>Thanks for forwarding me Joseph Noonan's comments. His geographical
>corrections are duly noted, although I must say that the pride he takes in
>pointing them out strikes me as more than a bit parochial. If he had written
>an article that tried to wrestle with the nature of New York politics in a
>serious way, it wouldn't bother me terribly if he mixed up the location of
>Bloomingdale's or Zabar's.
>
>But his comment that "Texas really is just the US on steroids, not a special
>case," is more bothersome. It strikes me, frankly, as a very Texas
>sentiment, both in its humor and skepticism and its anti-intellectualism. Aw
>shucks, he seems to be saying, Lazare is making a big deal about what is at
>bottom a simple quantitative relationship. But Texas constantly brags about
>its special character -- its history, its brief period of independence, its
>rugged individualism and wide open spaces, etc., etc.

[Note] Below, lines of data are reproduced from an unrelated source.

First-principles data

CdIn2Se4 [P-42m] by DD-RSH-CAM with spin-orbit coupling -> calculated E_g 2.15 eV; vs experiment: band gap = 1.48 eV (α, indirect, optical absorption)
K2PdH4F8 [P-1] by r2SCAN+rVV10 -> calculated E_g 2.22 eV
Na2Au [Cmcm] by r²SCAN -> calculated E_g 0.00 eV
RaSrAs2 [P-62m] by HSE -> calculated E_g 0.84 eV
NaMgAs [P4/nmm], start: r²SCAN by GW (G0W0@r2SCAN) -> calculated E_g 2.36 eV
ScIr2Al [Fm-3m] by GGA-PBEsol -> calculated E_g 0.00 eV
AgPO3 [P212121] by HSE -> calculated E_g 4.02 eV
Nd2WO6 [P2_12_12_1] by HSE (remark: 4f levels left out) -> calculated E_g 4.89 eV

First-principles data

NbSe5(100) slab (space group C2/m) | rev-vdW-DF2 | workfunction 4.98 eV
Ba2MgTeO6 (space group Fm-3m), (111) surface | r²SCAN+rVV10 (remark: may be polar) | surface energy 2.04 J/m2
Co16Ru47Ge (space group Cm) | r2SCAN | shear modulus μ 152 GPa | elastic modulus (E) 388 GPa
Na2Pd3Tl (space group R-3m) | r2SCAN | mass density 8.05 g/cm³ | energy relative to competing phases -49 meV atom⁻¹ | cohesion energy 3.03 eV atom⁻¹ | Fermi-level density of states 0.34 per eV per atom
AgInCr4S8 thiospinel | r²SCAN, with faces that a learned potential relaxed and DFT didn't | energy of formation of a 5 nm nanocrystal based on surface slabs optimised with an ML potential instead of DFT -0.822 eV atom⁻¹
LuPdGa (space group Pnma) | r2SCAN | formation energy -0.92 eV atom⁻¹
CsSbS2(102) slab (space group P21/c) | r2SCAN | surface energy 0.18 J/m2
SrInGeH (space group P3m1), (0001) surface | r²SCAN+rVV10 | surface energy 0.68 J/m2
D019 MoIr3 | r2SCAN | current spin polarisation (positive for majority spin) 0.00 % | smallest principal value of the plasma frequency tensor 5.50 eV | largest principal plasma frequency 5.80 eV | resistivity–mean free path product 9.1 10⁻¹⁶ Ω m² | ρ0λ along the optimal transport axis 8.4 10⁻¹⁶ Ω m² | worst-axis ρλ product 9.6 10⁻¹⁶ Ω m²
yavapaiite-type BaSn(PO4)2 | r2SCAN | mean atomic volume 14.2 A^3/atom [experiment: volume = 14.13 Å³/atom (293 K, diffraction)]
Hg2GeSiP4 (space group I-4) | HSE06 | lowest antisite pair formation energy 0.03 eV
CaB2C2(103) slab (space group I4/mcm) | r²SCAN+rVV10 | surface energy 1.69 J/m2
HgInPSe (space group R3m) | HSE06 with spin-orbit coupling where it matters, averaged at 300 K, over all directions | direction-averaged hole mass from HSE06 0.41 mₑ
WGe2(001) slab (space group I4/mmm), slab: large | r2SCAN | H adsorption energy (r2SCAN) -0.25 eV | N adsorption energy (r2SCAN) -0.82 eV | r²SCAN adsorption energy difference ΔE_H* − ΔE_N* 0.569 eV
TiMoN2 (space group P63/mmc) | r2SCAN | mass density 7.33 g/cm³ | energy relative to competing phases 202 meV atom⁻¹ | cohesion energy 6.01 eV atom⁻¹ | Fermi-level density of states 0.69 per eV per atom
CuCd2InS4 (space group Cm) | HSE06 | mean atomic volume 23.6 A^3/atom
Hf5Ga3 (space group P63/mcm) | r2SCAN | total magnetic moment per atom 0.10 μB/atom
ThBi (space group Fm-3m) | r²SCAN+rVV10 | mean formation energy of a set of vacancies 1.26 eV
NiZnBi(110) slab (space group F-43m), spin polarization neglected | r2SCAN | workfunction 4.43 eV
Cu2CdGeTe2S2 (space group Fmm2) | the study of doping limits (r²SCAN+rVV10, against HSE06's band edges) | VBM-referenced Fermi energy at the hole-doping limit -0.15 eV | n-type doping limit (E_CBM − EF) 0.33 eV | lower of the two doping limits, each measured into the gap from its band edge -0.15 eV
η-AuSn4 (space group Ccce) | r²SCAN+rVV10 | mean atomic volume 25.0 A^3/atom [experiment: AuSn4 (Aea2): volume = 24.84 Å³/atom (diffraction)]
Sc4As3Se (space group Cmmm) | r²SCAN+rVV10 | mass density 4.95 g/cm³ | energy relative to competing phases 1 meV atom⁻¹ | cohesion energy 5.31 eV atom⁻¹ | Fermi-level density of states 0.23 per eV per atom
Ti3N2(11-20) slab (space group R-3c) | r²SCAN+rVV10 | surface energy 2.99 J/m2
Al4GeC4 (space group P63mc) | r2SCAN | incompressibility 173 GPa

Task: estimate the r²SCAN result for Ca2Rh5InGa2 in P4/mbm, tetragonal.
Answer: perceptual lightness L* 77, a* value 1, b* value 8 and CIELAB chroma C* 8

Q: What does r2SCAN+rVV10 give for Ca4YSe5 in I4/mmm, tetragonal?
A: The perceptual lightness L* is 40, the a* value is 0.00, the b* value is -11 and the CIELAB chroma C* is 11.

Q: What does r²SCAN give for Ir5In6 in Immm?
A: The perceptual lightness L* is 75, the a* value is 3, the b* value is 4 and the CIELAB chroma C* is 5.

Q: What does r²SCAN give for LaPd2Al9 in I41/amd, tetragonal?
A: The perceptual lightness L* is 84, the a* value is 2, the b* value is 1 and the CIELAB chroma C* is 2.

Task: estimate the r²SCAN result for Zr2Ni2Bi in P4/mbm, tetragonal.
Answer: perceptual lightness L* 78, a* value 2, b* value -2 and CIELAB chroma C* 3

Q: What does r2SCAN+rVV10 give for Sn2Se2S in Cmc21?
A: The perceptual lightness L* is 71, the a* value is -2, the b* value is -7 and the CIELAB chroma C* is 7.

Q: What does r2SCAN+rVV10 give for NaHgSb in P63mc, hexagonal?
A: The perceptual lightness L* is 77, the a* value is -1, the b* value is -4 and the CIELAB chroma C* is 4.

Q: What does r²SCAN give for Mn2VSi in Fm-3m, cubic?
A: The perceptual lightness L* is 80, the a* value is 3, the b* value is -5 and the CIELAB chroma C* is 6.

Task: estimate the r²SCAN result for BaPd5Ga3 in Cmcm, orthorhombic.
Answer: perceptual lightness L* 81, a* value -1, b* value 4 and CIELAB chroma C* 5

Q: What does r²SCAN give for Sr4Pt2Cu in R-3m, rhombohedral?
A: The perceptual lightness L* is 74, the a* value is -4, the b* value is 2 and the CIELAB chroma C* is 5.

Task: estimate the r²SCAN result for MnPdGe in P-62m, hexagonal.
Answer: perceptual lightness L* 76, a* value 2, b* value 2 and CIELAB chroma C* 3

Task: estimate the r²SCAN result for LaRh2GaAs in P4/nmm, tetragonal.
Answer: perceptual lightness L* 73, a* value 1, b* value -2 and CIELAB chroma C* 2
{"formula": "InGaAlP3", "sg": "Cm", "case": "+1.5% biaxial strain in the (100) plane, other dimensions held", "xc": "r²SCAN", "calculated band gap [eV]": 1.77}
{"formula": "PdCo₂Mn", "sg": "P4mm, #99", "xc": "optB86b-vdW", "calculated band gap [eV]": 0.00}
{"formula": "WO3", "sg": "Pm-3m", "case": "-3% uniaxial strain along [110]", "xc": "PBEsol", "energy relative to the unstrained cell [meV/atom]": 9.108, "uniaxial stress, positive in tension [GPa]": -6.979}
{"formula": "MgZrO₃ (magnesium zirconate)", "sg": "I4/mcm, #140", "xc": "rigid-ion Morse (force field)", "volume [Å³/atom]": 12.9}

Within r2SCAN meta-GGA, Ta10Ge6C (space group P-31m) is found to have a Drude plasma energy ħΩ_p of 3.40 eV, a root-mean-square Fermi velocity of 3.84 ×10⁵ m/s, a product of electrical resistivity ρ and carrier mean free path λ of 17.4 ×10⁻¹⁶ Ω m², a min. plasma freq. of 3.29 eV, a maximum Drude plasma frequency of 3.62 eV and a product of resistivity and electron mean free path along the most favourable axis of 15.9 ×10⁻¹⁶ Ω m².
Within r2SCAN meta-GGA, Sr2Pt4GaAl3 (space group P-4m2) is found to have a Drude plasma energy ħΩ_p of 4.92 eV, a root-mean-square Fermi velocity of 6.35 ×10⁵ m/s, a product of electrical resistivity ρ and carrier mean free path λ of 13.7 ×10⁻¹⁶ Ω m², a min. plasma freq. of 3.35 eV, a maximum Drude plasma frequency of 5.54 eV and a product of resistivity and electron mean free path along the most favourable axis of 10.7 ×10⁻¹⁶ Ω m².
CrMn3Pt12 (space group P4/mmm) was studied in r2SCAN meta-GGA, where its Drude plasma energy ħΩ_p equals 5.06 eV, its root-mean-square Fermi velocity equals 4.09 ×10⁵ m/s, its product of electrical resistivity ρ and carrier mean free path λ equals 8.92 ×10⁻¹⁶ Ω m², its min. plasma freq. equals 4.92 eV, its maximum Drude plasma frequency equals 5.14 eV and its product of resistivity and electron mean free path along the most favourable axis equals 8.56 ×10⁻¹⁶ Ω m².
Cu3SiS4 (space group Pmn21) was studied in r2SCAN meta-GGA, where its Drude plasma energy ħΩ_p equals 2.15 eV, its root-mean-square Fermi velocity equals 2.20 ×10⁵ m/s, its product of electrical resistivity ρ and carrier mean free path λ equals 24.8 ×10⁻¹⁶ Ω m², its min. plasma freq. equals 1.86 eV, its maximum Drude plasma frequency equals 2.38 eV and its product of resistivity and electron mean free path along the most favourable axis equals 21.1 ×10⁻¹⁶ Ω m².
Sc8Hf2Zr (space group C2/m) was studied in r2SCAN meta-GGA, where its Drude plasma energy ħΩ_p equals 1.69 eV, its root-mean-square Fermi velocity equals 1.57 ×10⁵ m/s, its product of electrical resistivity ρ and carrier mean free path λ equals 29.4 ×10⁻¹⁶ Ω m², its min. plasma freq. equals 1.44 eV, its maximum Drude plasma frequency equals 1.84 eV and its product of resistivity and electron mean free path along the most favourable axis equals 23.4 ×10⁻¹⁶ Ω m².
Y6Fe2Sn (space group Immm) was studied in r2SCAN meta-GGA, where its Drude plasma energy ħΩ_p equals 1.47 eV, its root-mean-square Fermi velocity equals 1.70 ×10⁵ m/s, its product of electrical resistivity ρ and carrier mean free path λ equals 42.5 ×10⁻¹⁶ Ω m², its min. plasma freq. equals 1.17 eV, its maximum Drude plasma frequency equals 1.62 eV and its product of resistivity and electron mean free path along the most favourable axis equals 34.9 ×10⁻¹⁶ Ω m².
Within r2SCAN meta-GGA, LaCu4Si3 (space group P4/mmm) is found to have a Drude plasma energy ħΩ_p of 5.54 eV, a root-mean-square Fermi velocity of 7.39 ×10⁵ m/s, a product of electrical resistivity ρ and carrier mean free path λ of 12.3 ×10⁻¹⁶ Ω m², a min. plasma freq. of 4.94 eV, a maximum Drude plasma frequency of 5.82 eV and a product of resistivity and electron mean free path along the most favourable axis of 11.5 ×10⁻¹⁶ Ω m².
Y4PtSe3 (space group I4/mmm) was studied in r2SCAN meta-GGA, where its Drude plasma energy ħΩ_p equals 2.66 eV, its root-mean-square Fermi velocity equals 3.26 ×10⁵ m/s, its product of electrical resistivity ρ and carrier mean free path λ equals 25.1 ×10⁻¹⁶ Ω m², its min. plasma freq. equals 2.10 eV, its maximum Drude plasma frequency equals 2.90 eV and its product of resistivity and electron mean free path along the most favourable axis equals 22.2 ×10⁻¹⁶ Ω m².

compound, space group, case, functional, remark, "formation energy relative to that of Ir's most stable site (extreme Ti-rich limit, where a native defect costs no energy) [eV]", "formation energy relative to that of Ir's most stable site (extreme Si-rich limit, where a native defect costs no energy) [eV]", formation energy relative to that of Ir's most stable site (chemical potentials midway between their two extremes) [eV]
TiSi2, Fddd, "Ir on the Ti site, a shortest, b intermediate, c longest", DFT-r2SCAN, not checked against measurements, 0.59, 0.00, 0.00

My article was simply
>an effort to show how this special identity was developed and nurtured over a
>span of some 125 years and to point out the horrors it's given rise to. I
>also tried to show how Texas interacts with the larger idea of America.
>Rather than being simple and quantitative, the relation between the two --
>and, by extention, the relationship between Texas, America, and the world, is
>a good deal more complex, and hence richer, than Noonan seems to realize.